How ‘Prisons Without Bars’ Could Cut the Cost Of Prison and Keep People From Coming Back

(The Washington Post) —

You probably already know the jaw-dropping stats about American prisons: that the U.S. has the highest incarceration rate in the world. That we’re home to 5 percent of the world’s population, but 25 percent of its prisoners. That more than one in every 10 American men has a felony conviction. That more than 60 percent of people released from prison are back again within three years.

“Prison is horrible for the prisoner and expensive for the state,” write Mark A.R. Kleiman, Angela Hawken and Ross Halperin over at Vox. It doesn’t have to be. Kleiman, Hawken and Halperin study criminal justice policy, and they’ve recently proposed an innovative solution to help cut America’s incarcerated population, and ensure that those who are released don’t come back. It’s called “graduated re-entry.” The idea is to let convicts out of prison early — real early. Three-years-into-a-10-year-sentence-early.

But here’s the catch. Parolees wouldn’t simply be dumped on the street with 40 bucks in their pocket and no clear path toward re-entering society, the way they are now. “If someone needed to be locked up yesterday, he shouldn’t be completely at liberty today,” the researchers write. “And he shouldn’t be asked to go from utter dependency to total self-sufficiency in one flying leap.”

Rather, the prisoner would be released to an apartment subsidized by the state. At the beginning, he would be subject to strict monitoring. Curfews. Cameras. GPS bracelets. No visitors without permission. “A prison without bars,” they call it.

Living this way, under 24-hour surveillance and strict rules, wouldn’t be easy or pleasant by any means. It’s still a form of punishment. But good behavior would be incentivized with loosened restrictions. Keep your curfew for three months? Get it extended by an hour. Stay away from your old drug haunts? Get permission to travel more broadly. Break any of these rules, even once? The restrictions tighten.

Jurisdictions would have to decide which types of prisoners would be eligible for these programs. You could limit it to nonviolent offenders for a pilot program, but for it to be truly effective at cutting incarceration rates, you’d need to consider other criminals as well. “Solving mass incarceration requires releasing some seriously guilty and dangerous people,” according to the researchers. “The problem is how to do that while also protecting public safety by turning ex-criminals into productive, free citizens.”
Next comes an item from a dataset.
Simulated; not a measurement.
{"formula": "Ru3Ir", "space_group": "P6_3/mmc", "property": "relaxed structure and formation energy", "method": {"name": "r²SCAN", "program": "dft", "known_error": "On alloys and other crystals with few anions or none in our tests, it missed measured formation enthalpies by 0.05 eV per atom and volumes by 1.5% on average. Its competing phases and elements may have used one too. Put on one zero, their energies agreed within 0.13 meV per atom in nine of ten, but about one magnetic run in fifty ended in another state."}, "notes": ["A learned potential took the relaxation's first steps, and DFT finished it. No distortion of lower symmetry was looked for, except any that an order of spins or orbitals brings, so the crystal may be unstable against one.", "The values with spin–orbit coupling rest on a further run, with no atom moved. All the others leave it out.", "The hull is built from a list of measured and predicted phases of these elements, in the same method. Most of those were relaxed by a learned potential and then loosely by DFT, which in a few left the potential's cell as it was.", "In our tests the cohesive energies of 22 transition metals missed by 0.4 eV per atom on average, and a compound carries its elements' errors in proportion.", "The states at the Fermi level are averaged over about 0.1 eV.", "The formation energy is relative to hcp Ru and fcc Ir.", "Our list of phases has no other structure of this formula, so none was compared.", "The relaxed crystal is itself among the listed phases, one from the Materials Project."], "values": {"formation_energy_eV_per_atom": -0.059, "energy_above_hull_meV_per_atom": 0, "cohesive_energy_eV_per_atom": 6.56, "band_gap_eV": 0.0, "states_at_fermi_level_per_eV_per_atom": 0.74, "unenhanced_sommerfeld_coefficient_mJ_per_K2_per_mol_of_atoms": 1.75, "density_g_per_cm3": 15.06, "volume_Å3_per_atom": 13.65, "magnetic_order": "none", "formation_energy_with_spin_orbit_eV_per_atom": -0.062, "band_gap_with_spin_orbit_eV": 0.0, "states_at_fermi_level_with_spin_orbit_per_eV_per_atom": 0.76, "dimensions_of_bonding": 3, "is_polar": false, "nearest_neighbours_Å": {"Ru–Ru": 2.65, "Ru–Ir": 2.66}, "neighbours": {"Ru": "8 Ru (4 at 2.65, 2 at 2.70 and 2 at 2.73 Å) and 4 Ir (2 at 2.66 and 2 at 2.71 Å) [anticuboctahedron]", "Ir": "12 Ru (6 at 2.66 and 6 at 2.71 Å) [anticuboctahedron]"}, "shortest_distances_of_other_pairs_Å": {"Ir–Ir": 3.79}, "lowest_mixture_of_other_formulas": [{"formula": "Ru5Ir", "space_group": "P-62m", "share_of_atoms": 0.5, "formation_energy_eV_per_atom": -0.039, "structure_is_from": "Alexandria"}, {"formula": "Ru2Ir", "space_group": "Cmcm", "share_of_atoms": 0.5, "formation_energy_eV_per_atom": -0.057, "structure_is_from": "Alexandria"}], "energy_above_that_mixture_meV_per_atom": -10}, "structure": {"cell": {"a": 5.425, "c": 4.285}, "sites": [["Ru", "6h", 0.8342, 0.6684, 0.25], ["Ir", "2c", "1/3", "2/3", 0.25]], "relaxed_in": "r²SCAN", "before_relaxation": {"source": "a calculated one from the Materials Project", "space_group": "P6_3/mmc", "cell": {"a": 5.425, "c": 4.308}, "sites": [["Ru", "6h", 0.8342, 0.6684, 0.25], ["Ir", "2c", "1/3", "2/3", 0.25]]}}, "notes_on_the_results": {"notes": ["No lower state came from starting with parallel or opposed spins."]}, "run_times": {"relaxation_and_ground_state": ["r²SCAN single point, 12 runs: from 4 s (8 atoms, 392 k-points, light settings) to 50 s (8 atoms, 392 k-points, spin-polarised, light settings) on 4 vCPUs, summing to 3.8 min.", "r²SCAN relaxation, 2 runs (8 atoms): 12 s (441 k-points, 7 steps) and 14 s (972 k-points, 4 steps) on 4 vCPUs (Intel Xeon).", "r²SCAN single point with band energies (8 atoms, 576 k-points, bands at 166 k-points): 27 s on 4 vCPUs (Intel Xeon Platinum 8259CL).", "r²SCAN single point with density of states (8 atoms, 189 k-points, 1,512-point k-mesh for the density of states): 7 s on 4 vCPUs (AMD EPYC 9R45).", "r²SCAN+SOC single point with density of states (8 atoms, 189 k-points, 1,512-point k-mesh for the density of states): 24 s on 4 vCPUs (AMD EPYC).", "Together these used 21 vCPU-minutes."]}}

Would this be expensive? Yes. But so is keeping people in jail. It costs about $2,600 per month to house, feed and care for a single prisoner in a typical facility. “The money you spend in the community is balanced by the money you’re not spending on a cell,” Kleiman and his colleagues write.

The prisoner would help pay his way by mandatory work at a minimally compensated public service job. He would have to search for a regular job as well. Once he’s able to find a regular-paying job, the cost to the state becomes much smaller. And his chances of landing that job — even if it’s just minimum wage — are much higher than they would be otherwise, because he’s already working.

The system might seem to be similar to the old-style halfway houses. Kleiman doesn’t see it that way. In an interview, he said, “A halfway house is a facility. It’s staffed. It puts all the offenders together. Graduated re-entry people use their own apartments. They’re not all in the same building. You’re not putting all the offenders together. You’re not staffing a facility 24 hours a day.” All of this keeps costs down, and reduces risks of recidivism.